Your assignment
Copy the lines below verbatim. Begin with the first and end with the line containing "1. rhombohedral W₆Ta".

(Saved entries)
◆ ◆ ◆ ◆ ◆

First-principles data

1. rhombohedral W₆Ta (#148), (101̄0) surface plane, d_slab = 3.4 Å: r2SCAN N(E) within ~0.2 eV of E_F 1.050 states/eV per atom
2. monoclinic Pb₂RuScO₆ (#14), neutral antisite Pb on the Sc sublattice (PbSc), 40-atom supercell: r2SCAN (remark: not the ground state) N(E) within ~0.4 eV of E_F 0.148 states/eV per atom, spin polarisation near the Fermi level -53.87 %, total spin magnetic moment of the cell 11 Bohr magnetons, max. atomic spin moment m_s 1.842 Bohr magnetons
3. trigonal Ga₈P₃As₂Sb₃ (#156), neutral native P interstitial (Pᵢ), 48-atom supercell, elemental reference states: BLYP (remark: doubtful: it includes the strain energy of another functional's geometry) defect formation enthalpy ΔH_f 3.02 eV
4. cubic SnRuMnTi (#216), (110) surface plane, d_slab = 6.5 Å: r2SCAN (remark: doubtful) magnetic moment 0.79 μB/atom
5. Mg2HgZnSe4 (I-42m): PBEsol unit-cell parameter a 5.936 Å, c 11.71 Å, calculated density 5.077 g/cm3, average nearest-neighbor distance 2.504 Å, avg. distance from Se to its 4 NNs 2.561 Å
6. tetragonal MgSr₄Ba₅ (#123), (110) surface plane, d_slab = 9.2 Å: MACE-MPA-0 (machine-learned potential) surface energy per unit area 0.28 J/m^2
7. BeZn3S4 (P-43m): r2SCAN volume per atom 18.1 A^3/atom
8. monoclinic HgNa₂F₄ (#12), (001) surface plane, d_slab = 15.3 Å: vdW-DF3-opt2 IP 6.73 eV
9. NbMn4P2 (P42/mnm), (001) surface, 5.4 Å film: HISS E_vac − E_F 3.80 eV
10. orthorhombic Ca₅Si₂Bi (#69): r2SCAN unit-cell parameter a 11.03 Å, lattice constant b 11.03 Å, c 14.96 Å
11. YAgS2 (C2), (100) surface, 16.6 Å film: PBEsol calculated energy band gap 1.24 eV
12. monoclinic Zr₈C₃N₂ (#12), (110) surface plane, d_slab = 11.1 Å: LDA (remark: doubtful: it includes the strain energy of another functional's geometry) surface energy per unit area 2.49 J/m^2
13. tetragonal Ti₂Ge (#140): r2SCAN unit-cell parameter a 6.178 Å, c 5.076 Å, calculated density 5.772 g/cm3, average nearest-neighbor distance 2.616 Å, closest atom–atom distance 2.538 Å
14. orthorhombic AlNb₅ (#65), (010) surface plane, d_slab = 20.4 Å: rev-vdW-DF2 (remark: doubtful: it includes the strain energy of another functional's geometry) surface energy per unit area 2.66 J/m^2
15. monoclinic Al₅Cu₇Zr (#5), neutral missing Al atom (VAl) (next to 6 Al, 7 Cu and 1 Zr), 26-atom supercell: HSE03 N(E) within ~0.4 eV of E_F 0.315 states/eV per atom
16. rhombohedral AlGa₂La₄ (#166), Sn at the Ga position (SnGa), 1 in every 8 substituted: HSE06 N(E) within ~0.4 eV of E_F 0.742 states/eV per atom
17. trigonal Al₂V₃HfC₂ (#156), Ti at the vanadium position (Ti(V)) (site 3 of 3), 1 in every 12 substituted: PET-MAD-S 1.6 (machine-learned potential) energy of substitution -0.59 eV
18. Ti10CuSb5 (C2), neutral O interstitial, 32-atom cell: r2SCAN+D3(BJ)-ATM N(E) within ~0.4 eV of E_F 0.774 states/eV per atom
19. HgZn3S4 (P3m1), (11-20) surface, 3.9 Å film: LDA calculated energy band gap 2.39 eV
20. orthorhombic CsCNSe (#62), (010) surface plane, d_slab = 9.5 Å: HSE06 E_vac − E_CBM 1.14 eV
21. tetragonal InZr₂Mg (#139), (100) surface plane, d_slab = 10.9 Å: r2SCAN N(E) within ~0.2 eV of E_F 1.085 states/eV per atom
22. AlB2-type yttrium disilicide, Ge at the Si position (GeSi), 1 in every 16 substituted: PET-MAD-S 1.6 (machine-learned potential) energy of substitution 0.04 eV
23. tetragonal Pd₉WMg₂ (#123), Al at the Mg position (AlMg), 1 in every 8 substituted: GAM (remark: doubtful: it includes the strain energy of another functional's geometry) energy of substitution -0.62 eV
24. tetragonal AlTa₈ (#139), neutral missing Ta atom (VTa) (next to 2 Al and 12 Ta), 27-atom supercell: v2-sregTM N(E) within ~0.4 eV of E_F 1.030 states/eV per atom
O diffusion along the (11-22)[1-100] symmetric tilt grain boundary in hcp Ru was studied in RPBE (remark: the same calculation in r2SCAN missed its lab check), where its solute segregation energy from the preferred site in bulk ruthenium (negative for binding) equals -0.59 eV.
Calculated properties

When a W substitutional on Ta in hexagonal TaNb2N3 (P-6m2) (1 out of 4) is calculated with DFT (r2SCAN) (remark: doubtful: it includes the strain energy of another functional's geometry), the substitution energy is 1.69 eV. We ran DFT (LDA) on a neutral La vacancy defect in tetragonal LaNiSi (I4_1md) (30-atom cell, chemical potentials of the pure elements) and found that its E_f is 4.43 eV. We ran DFT-PBEsol on hexagonal HfTiN2 (P-6m2) and found that its density of states N(E) averaged over approximately EF ± 0.2 eV is 0.267 states/eV per atom, its average band velocity magnitude at EF is 4.252 10⁵ m/s, its polycrystalline shear modulus in the Voigt-Reuss-Hill approximation is 160.7 GPa, its Hill-averaged Young's modulus is 405.3 GPa, its C11 is 546.3 GPa and its C12 is 157.2 GPa. We ran DFT-PBEsol on the (11-20) surface of Y2CoAgBi2 (R3m) (7.0 Å film) and found that its surface formation energy is 1.07 J m⁻².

First-principles data

Cu2CdSiSe4 (Pc)
functional: r²SCAN+rVV10
cell volume per atom: 22.2 Å³ per atom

Computed values

BLYP gives rhombohedral NaBiTe2 (sodium bismuth telluride) in R-3m a V/N of 36 Å3/atom.

r2SCAN+D4+SOC gives monoclinic BiSBr (bismuth sulfobromide) in P21/m (-0.8% biaxial strain in the (100) plane) a V/N of 31 Å3/atom. When unstrained BiSBr (Pnma) is measured, the volume is 26.00 Å³/atom (diffraction).

mBEEF gives trigonal Ta2Si (ditantalum silicide) in P-3m1 (-2% biaxial strain in the (10-10) plane) a V/N of 17 Å3/atom.

hybrid DFT (HSE06) predicts that orthorhombic MnPt (platinum manganese) in Pmma has a V/N of 15 Å3/atom. In experiments on MnPt (P4/mmm), the volume is 13.79 Å³/atom (diffraction).

DFT (r2SCAN) gives CuAlTe2 in R3m (+4.5% uniaxial strain along [1-100]) a V/N of 28 Å3/atom.

MACE-MPA-0 (machine-learned potential) gives cubic Be4OSe3 in P-43m a V/N of 14 Å3/atom.

SOGGA gives rhombohedral Li2BaMg2Ge2 (lithium barium magnesium germanide) in R-3m a V/N of 22 Å3/atom. As measured, it has a volume of 22.88 Å³/atom (298 K, diffraction).

BEEF-vdW predicts that tetragonal CdN2Si in I-42d (at 5 GPa) has a V/N of 12 Å3/atom.

hybrid DFT (HSE06) predicts that Ag3PS4 in I-42m has a V/N of 22 Å3/atom. When Ag3PS4 (Pmn21) is measured, the volume is 21.32 Å³/atom (diffraction).

DFT (LDA) predicts that tetragonal Li2O (lithium oxide) in P42/mnm has a V/N of 9 Å3/atom. Measurements on Li2O (Fm-3m) find a volume of 8.18 Å³/atom (diffraction).

r2SCAN+rVV10+SOC gives tetragonal Cl2F2PbRb2 in I4/mmm a V/N of 27 Å3/atom.

DFT (r2SCAN) gives trigonal Hg3SeTe5Zn3 in P3m1 (at 1.5 GPa) a V/N of 30 Å3/atom.

DFT (LDA) predicts that hexagonal ordered Li3As0.5Sb0.5 in P-6m2 has a V/N of 17 Å3/atom.

PET-OMAD-S (machine-learned potential) gives rhombohedral Ca-Pt-Ag compound Ca2Pt3Ag in R-3m a V/N of 19 Å3/atom.

hybrid DFT (HSE06) predicts that orthorhombic Au-Cu compound AuCu in Pmmn (remark: doubtful: it relaxed to a cell whose proportions differ from the given one's by over 8%) has a V/N of 15 Å3/atom. Measurements on AuCu (P4/mmm) find a volume of 14.39 Å³/atom (diffraction).

DFT (PBEsol) gives cubic Ir-Rh-Cd-Pb compound IrRhCdPb in F-43m a V/N of 17 Å3/atom.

◆ ◆ ◆ ◆ ◆

Result
First-principles data

1. rhombohedral W₆Ta (#148), (101̄0) surface plane, d_slab = 3.4 Å: r2SCAN N(E) within ~0.2 eV of E_F 1.050 states/eV per atom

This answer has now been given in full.